ES 6.4.3 docker container keep crash with error code 139

Hi Everyone,
I met a problem with ES v6.4.3 official docker container running on CentOS 7.6 and searchguard plugin.the docker container can start and working,but it will crash with error code 139,which cause we lost some of the nodes.
I perfomed some search against the docker container error code 139 ,it seems that the java program inside the container is crashed and generated a core-dump.

Does anyone can help on this?

Thanks a lot!

It's most probably a memory issue. Have you tried to increase the memory available to the Docker container? and then maybe the heap for the JVM inside the Docker container as well?
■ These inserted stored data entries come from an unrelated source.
Simulation summary

Formula, Space group, Functional, Result
orthorhombic NpFeY2O8, "Cmmm, orthorhombic", r2SCAN+U, energy above the ground-state hull 123 meV per atom; ρ_calc 6.05 g/cm³; formation energy with SOC -3.004 eV/atom
hexagonal Au2Ag7, "P-62m, hexagonal", r2SCAN, resistivity–mean free path product along the worst axis 11.5 ×10⁻¹⁶ Ω m²
orthorhombic Au5Ag2Sb, "Cmmm, orthorhombic", r2SCAN, "bare Drude plasma energy 5.51 eV; minimum principal-axis bare plasma energy ħω_p,min 5.36 eV; localised surface plasmon Q factor (−ε1/ε2) for 633 nm light 1.2; solar absorptance at zero transmittance 26 %; luminous transmittance T_lum for a 10 nm thin film 31 %; width of the hyperbolic region 0.00 eV"
monoclinic YPb2SbO6, "C2/c, monoclinic", HSE06, computed band-gap energy 4.0 eV
C10H6Br4Cl2CuN2, C2/c, r2SCAN+rVV10, nearest-neighbour bond length d(C–H) 1.08 Å; nearest-neighbour bond length d(C–N) 1.33 Å; shortest C–C distance 1.38 Å; nearest-neighbour bond length d(C–Br) 1.88 Å; nearest-neighbour bond length d(Cu–N) 2.00 Å; nearest-neighbour bond length d(Cu–Cl) 2.25 Å
monoclinic C5H4N4O, "P21/c, monoclinic", r2SCAN+rVV10, electron effective mass along c 1.8 m_e; electron effective mass m* parallel to the reciprocal axis a* 7.2 m_e; electron effective mass along the b axis 32 m_e
rhombohedral Np3LiRb3Se8, "R-3m, rhombohedral", r2SCAN+rVV10, ΔHf -1.6 eV/atom
monoclinic PbTlO2Br, "P21/m, monoclinic", r2SCAN+rVV10, ΔHf -1.0 eV/atom
Mg30ZnMnO32, P4/mmm, r2SCAN+U, nearest-neighbour bond length d(Mg–O) 2.05 Å; nearest-neighbour bond length d(Zn–O) 2.07 Å; nearest-neighbour bond length d(Mn–O) 2.15 Å
triclinic RbNTeO3F4, "P-1, triclinic", r2SCAN, average volume of rubidium atoms by Bader partitioning 25.9 Å^3; average volume of nitrogen atoms by Bader partitioning 5.5 Å^3; average volume of tellurium atoms by Bader partitioning 15.8 Å^3; average volume of oxygen atoms by Bader partitioning 15.3 Å^3; average volume of fluorine atoms by Bader partitioning 15.6 Å^3
orthorhombic Ag5Mg7La, "Imm2, orthorhombic", r2SCAN, average volume of lanthanum atoms by Bader partitioning 26.9 Å^3; average volume of magnesium atoms by Bader partitioning 10.3 Å^3; average volume of silver atoms by Bader partitioning 33.9 Å^3
trigonal Hf4CNS2, "P-3m1, trigonal", r2SCAN, ΔHf -1.6 eV/atom
CsAc(SO4)2, P21/m, r2SCAN, EFG tensor eigenvalue Vzz for Cs -4.18 ×10²¹ V/m²; Cs quadrupolar asymmetry parameter ηQ 0.13; Cs NQCC (absolute value) 0.347 MHz; position of the highest-frequency peak in the cesium NQR spectrum 0.074 MHz; EFG tensor eigenvalue Vzz for Ac -22.8 ×10²¹ V/m²; Ac quadrupolar asymmetry parameter ηQ 0.75
orthorhombic PbB5O7F3, "Cmc21, orthorhombic", r2SCAN, VB1–VB2 splitting 0.07 eV
La(H2PO2)3, P-1, r2SCAN, EFG tensor eigenvalue Vzz for La -7.12 ×10²¹ V/m²; La quadrupolar asymmetry parameter ηQ 0.96; La NQCC (absolute value) 35.5 MHz; position of the highest-frequency peak in the lanthanum NQR spectrum 6.84 MHz
La8RuPd2C, P2/m, r2SCAN, per-atom electron population of the occupied Pd(4d) states 9.2; DOS-weighted average of E − EF over occupied Pd 4d states -3.82 eV; per-atom electron population of the occupied C(2p) states 3.1; DOS-weighted average of E − EF over occupied C 2p states -1.93 eV
Na3AgH4, Pmn21, r2SCAN shifted to the HSE06 gap, "direct absorption onset at α = 1 μm⁻¹ 3.96 eV; computed absorption onset energy minus bandgap 0.42 eV; direct absorption onset at α = 10 μm⁻¹ 4.15 eV; direct-transition absorption coefficient α(589 nm) 0.00 per μm; ideal solar cell efficiency η (thickness L = 0.5 μm, direct absorption) 0.2 %"
tetragonal Ga4CuIr3Sr2, "P-4m2, tetragonal", r2SCAN, Cu NQCC (absolute value) 29.7 MHz; position of the highest-frequency peak in the copper NQR spectrum 14.9 MHz
triclinic Ge13Si16P3, "P1, triclinic", r2SCAN, orbital-resolved DOS at EF for Ge 4s (eV⁻¹ per Ge atom) 0.069; orbital-resolved DOS at EF for Ge 4p (eV⁻¹ per Ge atom) 0.12; orbital-resolved DOS at EF for Si 3p (eV⁻¹ per Si atom) 0.14; orbital-resolved DOS at EF for P 3p (eV⁻¹ per P atom) 0.17
trigonal Al2Pd4Sc3, "P-3m1, trigonal", r2SCAN, real relative permittivity (n² − k²) at 633 nm -3.7; imaginary part of the dielectric function at 633 nm 11
Ni15O28, P-1, r2SCAN+U, hole effective mass at 6° from the c axis 3.1 m_e; mh* along a 14 m_e; effective mass of holes at 5° to the ac-plane normal 42 m_e
monoclinic WCuRbS4, "P21/m, monoclinic", r2SCAN+rVV10, electron effective mass along a direction 20° from [100] 1.2 m_e; electron effective mass along an axis tilted 4 degrees from [101] 1.5 m_e; electron effective mass along the b axis 4.8 m_e
Sn3Se2Cl2, C2/m, r2SCAN+rVV10, volume 28 Å³ per atom
orthorhombic NiSc3Si2, "Pnma, orthorhombic", r2SCAN, "bare Drude plasma energy 1.80 eV; minimum principal-axis bare plasma energy ħω_p,min 1.45 eV; lowest bulk plasmon energy 15.64 eV; localised surface plasmon Q factor (−ε1/ε2) for 633 nm light 0.02; solar absorptance at zero transmittance 47 %; luminous transmittance T_lum for a 10 nm thin film 31 %"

our current configuration for an instance is about 31G memory and I thinks this is enouth as we do not have much workload so far

The following is the current configuration in docker-compose.yml:
elasticsearch-instance1:
privileged: true
image: docker.elastic.co/elasticsearch/elasticsearch:6.4.3
container_name: elasticsearch-instance1
environment:
- cluster.name=njmonitor_cluster
- bootstrap.memory_lock=true
- "ES_JAVA_OPTS=-Xms31g -Xmx31g"
- xpack.monitoring.collection.enabled=true
ulimits:
memlock:
soft: -1
hard: -1

Indeed, that seems like enough heap.
Are there any logs from ES that you can share?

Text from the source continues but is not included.